WHAT IS BEING ASKED -> Using the review about the Doctor and RTD, explain in one to three sentences why the reminder of "the consequences of the Doctor’s existence on other people" was hard to sell and then became even more unlikely.

DOCUMENT SEGMENT ->
◇ ◇ ◇ ◇ ◇

And I doubt she’ll get to come back in two years time to have that sorted out.
And before we move on, Bernard Cribbins. Bernard Cribbins. Other than the unfortunate Voyage of the Damned he has been one of the biggest pleasures of this season. After his work over the last three episodes I want to adopt him as my granddad.
Which brings me on to missed emotional cues. Either RTD is losing his touch or we’re becoming inoculated to his tricks. A number of people online pointed out after last weeks episode that if we really were saying goodbye to David Tennant as the Doctor then RTD would have sledgehammered the point home, rather than killing him off in the most offhanded way since ‘Colin Baker’ bumped his head and turned into Sylvester McCoy. But while there was a point to that there was too much spectacle! and technobabble to really let a lot of passion hit home. The worst misfire was when RTD decided we needed to be reminded of the consequences of the Doctor’s existence on other people. This was perhaps a difficult sell two weeks after showing us that the Doctor’s existence was infinitely better than the Doctor’s non-existence, it was made more unlikely because it was spelled out none-too-subtly by someone who was supposed to be one of the beings in the universe most responsible for death and destruction. I assume that RTD wisely decided to cut this short of trying to claim that the Doctor was to his companions as Davros was to the Daleks but, although it’s a point worth periodically revisiting it’s been dealt with better before, such as The Doctor Dances, The Parting of the Ways, The Girl in the Fireplace or Love & Monsters. As it is, all we can manage here is that David Tennant looks vaguely constipated and that’s it. We should perhaps not be surprised that a race that want to destroy all that’s different don’t really have psychological insight into another species. Similarly, at the end, when everyone has been returned to their constituent realities and/or spin-offs Wilf comments on the Doctor being alone but it just doesn’t compare to the other times they’ve made this point, such as, oh I don’t know, Doomsday?

◇ ◇ ◇ ◇ ◇

SUPPLIED RECORDS ->
{"formula": "CuAl2", "sg": "I4/mcm", "case": "free-standing 0.48 nm diameter [001] nanowire, 6 atoms per repeat, as Al4Cu2", "xc": "r²SCAN", "mean relative bond-length change Δd/d0 on relaxing the ideal bulk-truncated structure [%]": -4.0, "maximum transverse internuclear separation d_max in the wire [Å]": 3.5}
{"formula": "hydrogen-passivated Si(100)-2×1 surface with one hydrogen atom on each dimer atom", "case": "etch step (*Si)2(*SiH)SiH + HCl(g) → (*Si)2SiHCl + *SiH2 (HCl breaking the Si-Si dimer bond; biaxially strained by -2%), 1.14 nm² cell", "xc": "rev-vdW-DF2//r²SCAN+rVV10", "remark": "r2SCAN+rVV10 missed its lab check on barriers", "reaction barrier measured from the adsorbed initial state [eV]": 1.23, "transition-state energy minus the sum of the isolated reactant energies [eV]": 1.08, "reverse activation energy [eV]": 1.92, "overall forward barrier (maximum energy rise between any two states in reaction order) [eV]": 1.23}
{"formula": "a-TiO₂ (4.1 OH/nm²)", "case": "reaction MoCl5 → MoCl4* + Cl* at a full inhibitor layer of 3-hexyne (bound by hexyne + H* → C6H11*; 2.7 per nm²), less one molecule per cell,, 1.46 nm² cell", "xc": "r²SCAN+rVV10", "remark": "not checked against measurements; one patch of a glass that a learned potential made", "reaction energy from the separated reactants to the adsorbed products [eV]": -1.41}
{"formula": "monoclinic HfO2", "sg": "P21/c", "case": "In on Hf's site next to a vacancy of O, charge -2, spin 1/2, on the O site with 3 Hf at a mean 2.08 Å, about C1 symmetry, nucleus: In with 3 O at 2.17 to 2.36 Å, part of the defect, 3.06 Å from the atom with the most spin", "xc": "DD-PBE0 on HSE06 geometries", "remark": "the sign means little, as η is near 1", "e²Qq/h of ¹¹⁵In [MHz]": 228}
{"formula": "gaseous Zn(OEt)⁺", "case": "singlet, cation of: ethoxozinc", "xc": "ωB97X-D3(BJ)", "remark": "the ion is at best metastable", "Hirshfeld atomic charge of Zn [e]": 0.99, "q_Hirshfeld(OEt) [e]": 0.01}
{"formula": "a 3-atom Sn cluster on TiN(111), with a full layer of NH in the places of the next N", "case": "unreacted with the surface", "xc": "r²SCAN+rVV10", "remark": "this method missed its lab check; an idealized termination", "energy of the heaped or upright form less the flat-lying form [eV]": 0.17}
{"formula": "monoclinic (P21/c) ZrO2 with Ca on 3.12% of the cation sites and compensating vacancies on 1.56% of the O sites", "case": "clamped to the polar phase's (001) plane at -2% biaxial strain, in its own lowest orientation, one quasi-random Zr31CaO63 cell", "xc": "DFT-LDA", "remark": "not checked against measurements", "one third of the trace of the static dielectric tensor at fixed strain": 18.3, "static ε^S33 in the film frame, long axis along the normal and twofold axis in the plane": 15.6, "mean optical dielectric constant": 5.26, "ε_min^S (static, smallest principal value)": 15.5, "middle principal static relative permittivity at fixed strain": 19.2, "largest eigenvalue of the static dielectric tensor at fixed strain": 20.3}
{"formula": "gaseous YCp2Et", "xc": "PBE0-D3(BJ)", "μ [D]": 0.69, "E(HOMO) [eV]": -5.67, "calculated HOMO–LUMO gap [eV]": 4.61, "zero point energy [kJ/mol]": 604.3, "entropy at 298 K and standard pressure [J/(mol K)]": 496, "harmonic ν̃ of the most intense IR band [cm-1]": 791}
{"formula": "dried amorphous SiO2, with strained, exposed Si and 1.4 free OH per nm²", "case": "reaction PH2(tBu) → PH(tBu)* + H* (opening one of the surface's Si-O bonds; PH2(tBu) = (tert-butyl)phosphine), 1.45 nm² cell", "xc": "HSE06-D3(BJ)//r²SCAN+rVV10", "remark": "not checked against measurements; one patch of a glass that a learned potential made; the slab has a lower form", "reaction energy from the separated reactants to the adsorbed products [eV]": -1.01}
{"formula": "clean (110) facet of Mo", "case": "reaction [O]* + MoCl5 → Cl* + [O]MoCl4* at a full inhibitor layer of pivalic acid (bound by tBuCOOH → C5H9O* + O* + ½ H2; 2.6 per nm²), 1.54 nm² cell, gas at 10 Pa", "xc": "transition-state theory on optB88-vdW//r²SCAN+rVV10", "remark": "not checked against measurements; from a constrained structure, not a true saddle; other bonds change too; the adsorbed precursor is ionized, so this holds only at about one per cell; the product can fall back, so it assumes a further step that takes 1 s; the rate leaves out the wait in a deeper state, so may be far too fast; the top may be a constrained point on the way into the layer; with estimated vibrations", "log10 of the net turnover frequency in s⁻¹ at 250 °C, neglecting competing reactions": -2.0, "log10 of the net turnover frequency in s⁻¹ at 400 °C, neglecting competing reactions": -4.8, "log10 of the net turnover frequency in s⁻¹ at 550 °C, neglecting competing reactions": -6.5}
{"formula": "4H-SiC(112̄0), otherwise H-terminated", "case": "reaction Br* + H* → HBr(g) (recombinative desorption) at two bonded surface atoms (Si-Br and C-H), 1.07 nm² cell", "xc": "rev-vdW-DF2//r²SCAN+rVV10", "remark": "r2SCAN+rVV10 missed its lab check on barriers; the saddle may be that of another motion", "ΔE‡ [eV]": 3.51, "reverse barrier from the adsorbed products [eV]": 0.06, "overall reaction barrier, maximum energy rise from any state to a subsequent state, including product desorption [eV]": 3.78}
{"formula": "amorphous Si3N4 with 4.3 NH2 and 4.3 NH per nm²", "case": "reaction N-H* + Hf(MeCp)2Me2 → N-Hf(MeCp)2Me* + CH4 (Hf(MeCp)2Me2 = dimethylbis(methylcyclopentadienyl)hafnium) at a full inhibitor layer of acetylacetone (enol) (bound by Hacac + NH2* → C5H7O2* + NH3; 3.4 per nm²), 1.16 nm² cell", "xc": "HSE06-D3(BJ)//r²SCAN+rVV10", "remark": "not checked against measurements; from a constrained structure, not a true saddle; its edge-sharing tetrahedra may be unusually reactive; one patch of a glass that a learned potential made; the slab has a lower form", "transition-state level, with the zero of energy at the separated reactants [eV]": 7.85, "energy barrier with respect to the adsorbed state [eV]": 8.64, "change in transition-state energy due to the inhibitor (inhibited − uninhibited, most favorable site on each) [eV]": 7.87}
{"formula": "the aqueous oxidation of the Si-C bond of Si(OSiH3)3-CH3 (a cluster model of a low-k organosilicate) by HO2⁻", "case": "3 further explicit waters, etchant at 1 mol/L, multistep oxidation", "xc": "ωB97M-V/SMD//B3LYP-D4", "remark": "this method missed its lab check; the change with temperature is unreliable; probably too high, as this functional overestimates saddles with a long O-O bond", "Gibbs free energy barrier at 80 °C (largest rise from the reactants or any preceding minimum) [kJ/mol]": 131.0, "base-10 logarithm of the per-bond Eyring rate in s⁻¹ at 80 °C and an etchant concentration of 1 mol L⁻¹": -6.5}
{"formula": "Ga₂O₃ with an amorphous structure", "case": "Ga atom (bonded to 5 O; 3.21 Å from the defect) at interstitial H (charge -1; as a hydroxyl; nearest metals Ga at 2.3 Å, Ga at 2.5 Å, Ga at 2.6 Å, Ga at 2.9 Å and Ga at 3.2 Å)", "xc": "LAK on r²SCAN geometries", "remark": "such values missed their lab check; a learned potential made the glass; metals trap two of the electrons, and in HSE06 such forms are almost never as stable as charge +1; includes a lasting rearrangement of the glass", "⁷¹Ga quadrupolar coupling constant C_Q [MHz]": 21.3}
{"formula": "zinc-blende AlAs", "sg": "F-43m", "case": "Ge on As's site", "xc": "HSE", "remark": "not checked against measurements", "lowest stable charge state q [e]": -1}
{"formula": "cyclo[CH(SiCl3)CHCHCHCH] adsorbed on Sc/Si-terminated ScSi(010) (axes c < a < b)", "xc": "r²SCAN+rVV10//rev-vdW-DF2", "remark": "the same calculation in rev-vdW-DF2 missed its lab check on binding energies; some starts fell apart, so it may be short-lived", "adsorption free energy in the harmonic approximation at 200 °C and 10 Pa [eV]": -0.57, "adsorption free energy in the harmonic approximation at 300 °C and 10 Pa [eV]": -0.29, "adsorption free energy in the harmonic approximation at 400 °C and 10 Pa [eV]": -0.02}
{"formula": "the gas-phase dissociation BaBr⁻ → Ba + Br⁻", "xc": "ωB97M-V//ωB97X-D3(BJ)", "remark": "not checked against measurements", "dissociation energy D_0 [eV]": 1.69}
{"formula": "extra Al atom in densified amorphous SiO₂", "case": "mean over cells' lowest sites", "xc": "HSE06 on r²SCAN geometries", "remark": "not checked against measurements; the glass is a bond-switching model", "transition level (3+/+) above Ev [eV]": 2.77, "donor level (+/0) above Ev [eV]": 5.28}
{"formula": "amorphous ternary oxide containing indium and zinc in a mole ratio of 1 to 1", "case": "In atom (bonded to 5 O; to 6 O without the defect; 2.58 Å from the defect) at interstitial H (charge -1; as a hydroxyl; nearest metals In at 2.6 Å, Zn at 2.6 Å, In at 2.6 Å, Zn at 2.7 Å and In at 2.9 Å)", "xc": "HSE06 on r²SCAN geometries", "remark": "such values missed their lab check, which had only other elements; a learned potential made the glass; it may ionize in a larger cell; metals trap two of the electrons, and in HSE06 such forms are almost never as stable as charge +1", "indium-115 quadrupolar coupling C_Q [MHz]": -163}
{"formula": "the reaction Si(CH3)3(OC(CH3)(CHC(CH3)(O)))* → acac* + Si(CH3)3* on Ru(0001)", "case": "acac: acetylacetonate", "xc": "rev-vdW-DF2", "remark": "not checked against measurements", "reaction energy for separately adsorbed reactants and products [eV]": -0.14}
{"formula": "vacant O site in amorphous In–Ga oxide (In:Ga = 3:1)", "case": "180-atom sample no. 6", "xc": "DD-PBE0 + transition-state theory with r²SCAN prefactors", "remark": "a learned potential made the glass; not checked against measurements; corrected for the glass's own relaxation", "base-10 logarithm of the defect diffusivity in cm²/s at 300 °C, Fermi energy at the conduction band edge, with trapping at charge 0": -12.1}
{"formula": "GaN(0001), with OH on three in four of the top Ga atoms and H2O on the rest, after replacing 5.7 OH per nm² by Cl", "case": "1.05 nm² cell", "xc": "r²SCAN+rVV10", "remark": "a rebuilt layer, which a real surface needn't reach; the polar slab has an unscreened field; the starting surface has a lower form", "vacuum level offset between the modified and unmodified surfaces (modified minus unmodified), referenced to the bulk-like region of the slab [eV]": 0.86}
{"formula": "fluorinated α-Al₂O₃(0001), θ(F) = 15.3 nm⁻²", "case": "ligand transfer F* + BBr3 → Br* + BFBr2, which hands Br to a top Al atom (originally bonded to 3 O and 3 F), 1.37 nm² cell", "xc": "RPBE//r²SCAN+rVV10", "remark": "not checked against measurements", "reactant adsorption energy before reaction (negative means binding) [eV]": 0.19, "ΔE (separated reactants → separated products, most stable surface structure found) [eV]": 1.00}
{"formula": "InGaZnO₄ with an amorphous structure", "case": "In atom (bonded to 6 O; to 5 O without the defect; 3.20 Å from the defect) at interstitial H (charge -1; as a hydroxyl; nearest metals Ga at 2.4 Å, In at 2.5 Å, In at 2.7 Å, In at 2.9 Å and In at 3.1 Å)", "xc": "r²SCAN", "remark": "such values missed their lab check, which had only other elements; a learned potential made the glass; metals trap two of the electrons, and in HSE06 such forms are almost never as stable as charge +1; includes a lasting rearrangement of the glass", "indium-115 quadrupolar coupling C_Q [MHz]": -216, "EFG asymmetry parameter η": 0.56}
{"formula": "initially bare Ni(111), after adsorbing 6.4 S per nm²", "case": "reaction 1/2 S2(g) → S(surface), 0.62 nm² cell", "xc": "RPBE//r²SCAN+rVV10", "remark": "r2SCAN+rVV10 missed its lab check; its electronic state is in doubt", "mean reaction energy between zero coverage and this coverage [eV]": -2.04, "mean reaction energy between 4.8 nm⁻² and this coverage [eV]": -1.53}
{"formula": "In-Ga-Zn oxide (amorphous, 1:2:1 metal atomic ratio)", "case": "In atom (neighbours O at 2.05, 2.24, 2.26, 2.29 and 2.57 Å; nearest metal Ga at 2.90 Å; 1.96 Å from the defect) with the most spin in its sphere at an O vacancy (charge +1; the missing O was bonded to 3 In; nearest metals In at 2.0 Å, In at 2.2 Å, In at 2.8 Å, Ga at 3.3 Å and Ga at 3.9 Å)", "xc": "LAK on r²SCAN geometries", "remark": "a learned potential made the glass; this form is never the stable one in HSE06", "s-channel spin population in the atom's projector augmented-wave sphere [electrons]": 0.096, "α minus β p-electron population in the atom's PAW sphere [electrons]": 0.058, "d spin density integrated over the atom's PAW sphere [electrons]": 0.005}
{"formula": "SiClF adsorbed on the (111) facet of NiSi₂ with Si as the terminating layer", "xc": "r²SCAN+rVV10//rev-vdW-DF2", "remark": "the same calculation in rev-vdW-DF2 missed its lab check", "formation energy relative to HF(g), SiH₄(g), HCl(g) and H₂(g) [eV]": -2.27}
{"formula": "polar orthorhombic (Pca21) ZrO2 with Mg on 3.12% of the cation sites and compensating vacancies on 1.56% of the O sites", "case": "(001) film at -1% biaxial strain, one quasi-random Zr31MgO63 cell, uniform polarization reversal through the tetragonal structure", "xc": "r²SCAN", "remark": "not checked against measurements", "polarisation switching barrier [meV per formula unit]": 32.9, "energy of the switched state referenced to the as-built state, dopants staying on the same sites [meV per formula unit]": 8.6, "Psp (half the switching charge along c) [μC/cm²]": 51.0}
{"formula": "gaseous CH3CHCHC(CH3)O", "case": "10 Pa in 100 Pa of N2", "xc": "unimolecular rate theory on PBE0-D3(BJ)", "remark": "the same calculation in ωB97M-V missed its lab check on main-group rates; faster routes may be missing", "upper-limit log10 k_tot (k_tot in s⁻¹), single-step unimolecular dissociation, all channels, 100 °C": -28.2, "upper-limit log10 k_tot (k_tot in s⁻¹), single-step unimolecular dissociation, all channels, 200 °C": -18.2, "upper-limit log10 k_tot (k_tot in s⁻¹), single-step unimolecular dissociation, all channels, 300 °C": -11.6, "upper-limit log10 k_tot (k_tot in s⁻¹), single-step unimolecular dissociation, all channels, 400 °C": -7.0, "temperature at which the maximum estimate of the total one-step unimolecular dissociation rate reaches 0.01 s⁻¹ [°C]": 560}
{"formula": "solution-phase equilibrium C₃H₃N₂⁻ + [Sn(H₂O)₅]²⁺ ⇌ [Sn(C₃H₄N₂)(OH)(H₂O)]⁺ + 3 H₂O (solvent: water)", "case": "ligand, in any protonation state: imidazole", "xc": "PBE0-D3(BJ)/SMD//B3LYP-D4 with no outer waters", "remark": "the same calculation in ωB97M-V/SMD missed its lab check; the method's mean absolute error on like measurements is 8.8 log units", "log K for binding at 25 °C": 24.0}
{"formula": "the gas-phase dissociation CoBr(CO) → Co(CO) + Br", "xc": "PBE0-D3(BJ)//ωB97X-D3(BJ)", "remark": "not checked against measurements", "dissociation energy at 0 K [eV]": 4.20}
{"formula": "deprotonation of [MoOF₄(HF)] to [MoOF₅]⁻ and H⁺ in aqueous solution", "xc": "ωB97M-V/SMD//B3LYP-D4 with no outer waters and a literature proton hydration energy", "remark": "this method missed its lab check; the method's mean absolute error on like measurements is 4.1 log units", "acid dissociation constant (pKa) at 25 °C": -13.0, "standard Gibbs free energy of reaction at 25 °C [kJ/mol]": -74.3}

◇ ◇ ◇ ◇ ◇

ANSWER SPACE -> It was perhaps a difficult sell because it came two weeks after the Doctor's existence had been shown to be infinitely better than the Doctor's non-existence. It became more unlikely because it was spelled out none too subtly by someone who was supposed to be one of the beings in the universe most responsible for death and destruction.